What is required -
What is needed here is an exact repetition of the records below, beginning at the line that has "213 cm⁻¹ | - |" and stopping after the line that has "HfMoCN | P-6".

[Source data]

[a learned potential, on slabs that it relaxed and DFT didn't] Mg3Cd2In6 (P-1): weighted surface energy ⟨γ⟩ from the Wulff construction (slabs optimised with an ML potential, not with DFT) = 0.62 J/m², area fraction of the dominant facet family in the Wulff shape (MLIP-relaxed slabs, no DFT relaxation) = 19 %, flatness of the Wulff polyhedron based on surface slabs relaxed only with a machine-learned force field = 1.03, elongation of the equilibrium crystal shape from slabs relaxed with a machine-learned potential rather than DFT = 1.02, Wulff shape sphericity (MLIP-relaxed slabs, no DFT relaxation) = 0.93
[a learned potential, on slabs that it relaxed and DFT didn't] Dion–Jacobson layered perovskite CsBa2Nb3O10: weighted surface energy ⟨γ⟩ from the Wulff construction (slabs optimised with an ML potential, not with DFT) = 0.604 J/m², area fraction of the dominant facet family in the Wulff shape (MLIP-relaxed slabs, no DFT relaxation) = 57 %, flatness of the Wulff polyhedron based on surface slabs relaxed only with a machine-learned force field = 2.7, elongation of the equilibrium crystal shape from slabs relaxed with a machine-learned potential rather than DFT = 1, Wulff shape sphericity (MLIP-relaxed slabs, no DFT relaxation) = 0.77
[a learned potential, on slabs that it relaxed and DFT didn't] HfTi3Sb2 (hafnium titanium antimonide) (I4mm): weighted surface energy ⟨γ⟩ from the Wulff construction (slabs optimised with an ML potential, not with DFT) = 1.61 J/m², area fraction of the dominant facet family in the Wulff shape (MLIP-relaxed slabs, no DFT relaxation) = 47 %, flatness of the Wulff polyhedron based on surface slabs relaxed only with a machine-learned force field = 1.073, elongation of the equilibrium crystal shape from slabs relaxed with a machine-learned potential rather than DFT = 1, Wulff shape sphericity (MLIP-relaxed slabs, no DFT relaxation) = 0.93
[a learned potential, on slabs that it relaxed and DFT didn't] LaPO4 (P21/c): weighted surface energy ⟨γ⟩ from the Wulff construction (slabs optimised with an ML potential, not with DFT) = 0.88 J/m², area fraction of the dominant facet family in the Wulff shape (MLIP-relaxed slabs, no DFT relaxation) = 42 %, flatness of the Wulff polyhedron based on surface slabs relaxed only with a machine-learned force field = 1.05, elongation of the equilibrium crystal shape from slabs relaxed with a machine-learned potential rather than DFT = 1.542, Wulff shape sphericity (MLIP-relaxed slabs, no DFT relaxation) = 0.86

[/Source data]
[Source data]

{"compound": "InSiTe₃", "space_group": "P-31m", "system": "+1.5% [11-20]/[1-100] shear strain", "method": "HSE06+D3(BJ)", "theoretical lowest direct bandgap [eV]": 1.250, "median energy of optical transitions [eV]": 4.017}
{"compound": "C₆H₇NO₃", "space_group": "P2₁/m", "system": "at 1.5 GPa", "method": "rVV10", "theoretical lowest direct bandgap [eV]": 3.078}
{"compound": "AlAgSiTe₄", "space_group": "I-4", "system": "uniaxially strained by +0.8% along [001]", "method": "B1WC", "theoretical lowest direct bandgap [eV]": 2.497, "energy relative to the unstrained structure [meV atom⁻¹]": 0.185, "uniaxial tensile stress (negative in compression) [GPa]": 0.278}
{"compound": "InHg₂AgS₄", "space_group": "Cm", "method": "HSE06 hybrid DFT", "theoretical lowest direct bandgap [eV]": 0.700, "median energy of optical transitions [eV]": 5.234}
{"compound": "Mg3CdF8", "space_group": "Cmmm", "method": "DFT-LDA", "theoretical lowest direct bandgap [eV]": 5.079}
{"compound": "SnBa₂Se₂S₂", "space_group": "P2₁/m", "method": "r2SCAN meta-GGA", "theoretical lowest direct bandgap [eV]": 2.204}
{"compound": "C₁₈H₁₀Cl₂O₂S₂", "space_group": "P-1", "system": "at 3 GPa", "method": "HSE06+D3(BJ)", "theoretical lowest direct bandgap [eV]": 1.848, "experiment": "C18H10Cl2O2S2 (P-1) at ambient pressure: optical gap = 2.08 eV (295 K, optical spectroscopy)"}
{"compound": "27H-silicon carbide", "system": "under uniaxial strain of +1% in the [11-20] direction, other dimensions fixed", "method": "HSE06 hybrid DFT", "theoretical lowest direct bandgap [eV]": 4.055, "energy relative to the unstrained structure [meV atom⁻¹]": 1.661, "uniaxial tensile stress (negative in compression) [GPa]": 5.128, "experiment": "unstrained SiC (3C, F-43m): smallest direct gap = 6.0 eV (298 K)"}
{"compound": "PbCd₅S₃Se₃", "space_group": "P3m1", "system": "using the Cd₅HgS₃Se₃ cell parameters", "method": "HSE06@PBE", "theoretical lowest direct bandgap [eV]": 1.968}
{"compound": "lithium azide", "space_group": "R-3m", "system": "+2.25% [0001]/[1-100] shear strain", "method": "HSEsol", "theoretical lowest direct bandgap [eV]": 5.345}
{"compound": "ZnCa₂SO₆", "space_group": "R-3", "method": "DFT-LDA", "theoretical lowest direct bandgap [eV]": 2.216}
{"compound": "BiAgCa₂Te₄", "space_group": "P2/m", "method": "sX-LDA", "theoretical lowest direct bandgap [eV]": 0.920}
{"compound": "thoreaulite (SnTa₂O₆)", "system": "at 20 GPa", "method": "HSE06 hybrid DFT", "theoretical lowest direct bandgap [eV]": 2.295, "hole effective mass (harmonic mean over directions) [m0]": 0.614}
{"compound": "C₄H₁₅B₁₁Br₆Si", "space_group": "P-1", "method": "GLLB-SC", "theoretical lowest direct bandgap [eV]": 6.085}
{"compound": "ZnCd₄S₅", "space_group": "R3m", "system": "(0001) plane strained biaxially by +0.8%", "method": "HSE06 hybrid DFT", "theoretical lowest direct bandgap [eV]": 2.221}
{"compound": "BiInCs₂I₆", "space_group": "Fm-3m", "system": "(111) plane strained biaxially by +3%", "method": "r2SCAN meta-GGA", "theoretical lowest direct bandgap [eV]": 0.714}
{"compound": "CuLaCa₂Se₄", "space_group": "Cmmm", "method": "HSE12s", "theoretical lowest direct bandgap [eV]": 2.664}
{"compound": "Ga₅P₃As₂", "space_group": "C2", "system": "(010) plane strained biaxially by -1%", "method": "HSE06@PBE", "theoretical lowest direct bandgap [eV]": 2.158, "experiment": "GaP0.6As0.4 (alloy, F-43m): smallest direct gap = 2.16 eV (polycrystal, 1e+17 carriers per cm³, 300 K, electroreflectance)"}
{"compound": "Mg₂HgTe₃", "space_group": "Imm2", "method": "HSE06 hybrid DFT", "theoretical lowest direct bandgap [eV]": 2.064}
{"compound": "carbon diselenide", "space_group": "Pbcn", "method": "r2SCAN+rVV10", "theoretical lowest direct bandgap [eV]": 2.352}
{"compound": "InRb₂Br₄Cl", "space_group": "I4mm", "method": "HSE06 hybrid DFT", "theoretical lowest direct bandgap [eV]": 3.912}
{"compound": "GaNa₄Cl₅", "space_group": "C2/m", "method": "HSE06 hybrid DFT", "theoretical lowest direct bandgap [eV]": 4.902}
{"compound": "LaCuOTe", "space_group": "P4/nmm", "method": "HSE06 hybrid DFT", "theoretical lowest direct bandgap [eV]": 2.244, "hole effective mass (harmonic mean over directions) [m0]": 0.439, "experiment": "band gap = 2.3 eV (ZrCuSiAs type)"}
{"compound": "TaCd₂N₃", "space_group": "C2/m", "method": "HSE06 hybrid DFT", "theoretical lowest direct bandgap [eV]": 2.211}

[/Source data]
[Source data]

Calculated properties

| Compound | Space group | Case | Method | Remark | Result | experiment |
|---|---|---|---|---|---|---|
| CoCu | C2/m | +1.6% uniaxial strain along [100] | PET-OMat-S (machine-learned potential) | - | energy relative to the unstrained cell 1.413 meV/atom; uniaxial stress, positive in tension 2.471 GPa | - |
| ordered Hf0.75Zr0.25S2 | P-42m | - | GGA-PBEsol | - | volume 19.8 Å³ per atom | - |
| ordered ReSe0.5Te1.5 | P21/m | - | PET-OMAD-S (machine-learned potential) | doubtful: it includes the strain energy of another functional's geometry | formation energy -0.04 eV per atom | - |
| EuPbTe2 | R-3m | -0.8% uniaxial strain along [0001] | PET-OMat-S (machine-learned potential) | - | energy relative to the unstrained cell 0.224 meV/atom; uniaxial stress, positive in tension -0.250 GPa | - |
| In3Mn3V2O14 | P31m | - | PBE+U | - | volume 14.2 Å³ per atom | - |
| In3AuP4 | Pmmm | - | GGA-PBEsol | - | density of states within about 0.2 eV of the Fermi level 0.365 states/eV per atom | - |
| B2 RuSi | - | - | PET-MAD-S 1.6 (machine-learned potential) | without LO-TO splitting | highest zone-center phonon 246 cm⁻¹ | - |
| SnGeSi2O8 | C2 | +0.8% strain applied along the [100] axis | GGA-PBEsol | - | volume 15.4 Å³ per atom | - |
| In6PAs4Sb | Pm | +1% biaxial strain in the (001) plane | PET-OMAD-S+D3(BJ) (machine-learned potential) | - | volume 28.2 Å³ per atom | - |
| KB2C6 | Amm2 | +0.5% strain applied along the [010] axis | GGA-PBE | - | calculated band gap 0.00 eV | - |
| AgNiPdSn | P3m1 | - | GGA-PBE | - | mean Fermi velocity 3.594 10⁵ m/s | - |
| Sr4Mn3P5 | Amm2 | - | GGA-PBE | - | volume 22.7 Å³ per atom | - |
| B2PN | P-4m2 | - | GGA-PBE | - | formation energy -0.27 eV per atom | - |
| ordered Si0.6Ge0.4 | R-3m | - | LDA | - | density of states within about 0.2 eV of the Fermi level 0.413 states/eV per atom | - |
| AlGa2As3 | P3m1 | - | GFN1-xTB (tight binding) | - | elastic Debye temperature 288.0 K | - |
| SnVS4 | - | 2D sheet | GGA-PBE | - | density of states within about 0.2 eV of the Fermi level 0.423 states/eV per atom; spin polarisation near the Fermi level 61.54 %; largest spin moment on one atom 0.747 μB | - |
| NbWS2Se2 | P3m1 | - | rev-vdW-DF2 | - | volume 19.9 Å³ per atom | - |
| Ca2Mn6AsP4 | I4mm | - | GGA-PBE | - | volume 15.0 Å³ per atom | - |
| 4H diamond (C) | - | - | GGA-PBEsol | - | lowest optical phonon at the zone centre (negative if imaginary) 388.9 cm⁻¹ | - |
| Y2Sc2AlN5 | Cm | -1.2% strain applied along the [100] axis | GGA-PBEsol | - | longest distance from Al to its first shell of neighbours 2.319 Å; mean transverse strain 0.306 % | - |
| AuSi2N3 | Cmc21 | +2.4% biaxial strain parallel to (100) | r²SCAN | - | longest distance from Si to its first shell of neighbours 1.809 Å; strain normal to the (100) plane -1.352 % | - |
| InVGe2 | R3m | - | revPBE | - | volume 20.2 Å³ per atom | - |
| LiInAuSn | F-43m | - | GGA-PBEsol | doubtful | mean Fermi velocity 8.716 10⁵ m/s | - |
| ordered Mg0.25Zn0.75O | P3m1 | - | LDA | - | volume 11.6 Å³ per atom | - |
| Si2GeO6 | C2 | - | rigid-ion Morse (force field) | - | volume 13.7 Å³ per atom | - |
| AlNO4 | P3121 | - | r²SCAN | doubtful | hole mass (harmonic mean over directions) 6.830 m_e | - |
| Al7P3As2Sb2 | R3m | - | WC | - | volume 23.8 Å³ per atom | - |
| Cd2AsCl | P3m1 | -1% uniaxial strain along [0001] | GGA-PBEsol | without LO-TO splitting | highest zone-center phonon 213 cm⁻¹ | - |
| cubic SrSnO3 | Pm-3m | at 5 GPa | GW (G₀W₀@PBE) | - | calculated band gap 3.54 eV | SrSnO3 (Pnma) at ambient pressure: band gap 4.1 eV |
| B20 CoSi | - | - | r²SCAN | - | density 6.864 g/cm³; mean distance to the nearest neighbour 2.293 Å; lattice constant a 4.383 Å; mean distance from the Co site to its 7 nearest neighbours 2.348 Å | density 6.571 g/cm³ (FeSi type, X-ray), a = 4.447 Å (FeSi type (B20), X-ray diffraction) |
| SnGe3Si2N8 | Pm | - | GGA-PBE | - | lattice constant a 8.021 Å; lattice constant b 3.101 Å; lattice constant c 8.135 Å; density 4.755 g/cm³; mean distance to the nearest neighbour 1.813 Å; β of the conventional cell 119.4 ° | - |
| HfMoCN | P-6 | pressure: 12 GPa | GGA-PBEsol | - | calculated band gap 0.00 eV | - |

[/Source data]

Exercise response -
| Cd2AsCl | P3m1 | -1% uniaxial strain along [0001] | GGA-PBEsol | without LO-TO splitting | highest zone-center phonon 213 cm⁻¹ | - |
| cubic SrSnO3 | Pm-3m | at 5 GPa | GW (G₀W₀@PBE) | - | calculated band gap 3.54 eV | SrSnO3 (Pnma) at ambient pressure: band gap 4.1 eV |
| B20 CoSi | - | - | r²SCAN | - | density 6.864 g/cm³; mean distance to the nearest neighbour 2.293 Å; lattice constant a 4.383 Å; mean distance from the Co site to its 7 nearest neighbours 2.348 Å | density 6.571 g/cm³ (FeSi type, X-ray), a = 4.447 Å (FeSi type (B20), X-ray diffraction) |
| SnGe3Si2N8 | Pm | - | GGA-PBE | - | lattice constant a 8.021 Å; lattice constant b 3.101 Å; lattice constant c 8.135 Å; density 4.755 g/cm³; mean distance to the nearest neighbour 1.813 Å; β of the conventional cell 119.4 ° | - |
| HfMoCN | P-6 | pressure: 12 GPa | GGA-PBEsol | - | calculated band gap 0.00 eV | - |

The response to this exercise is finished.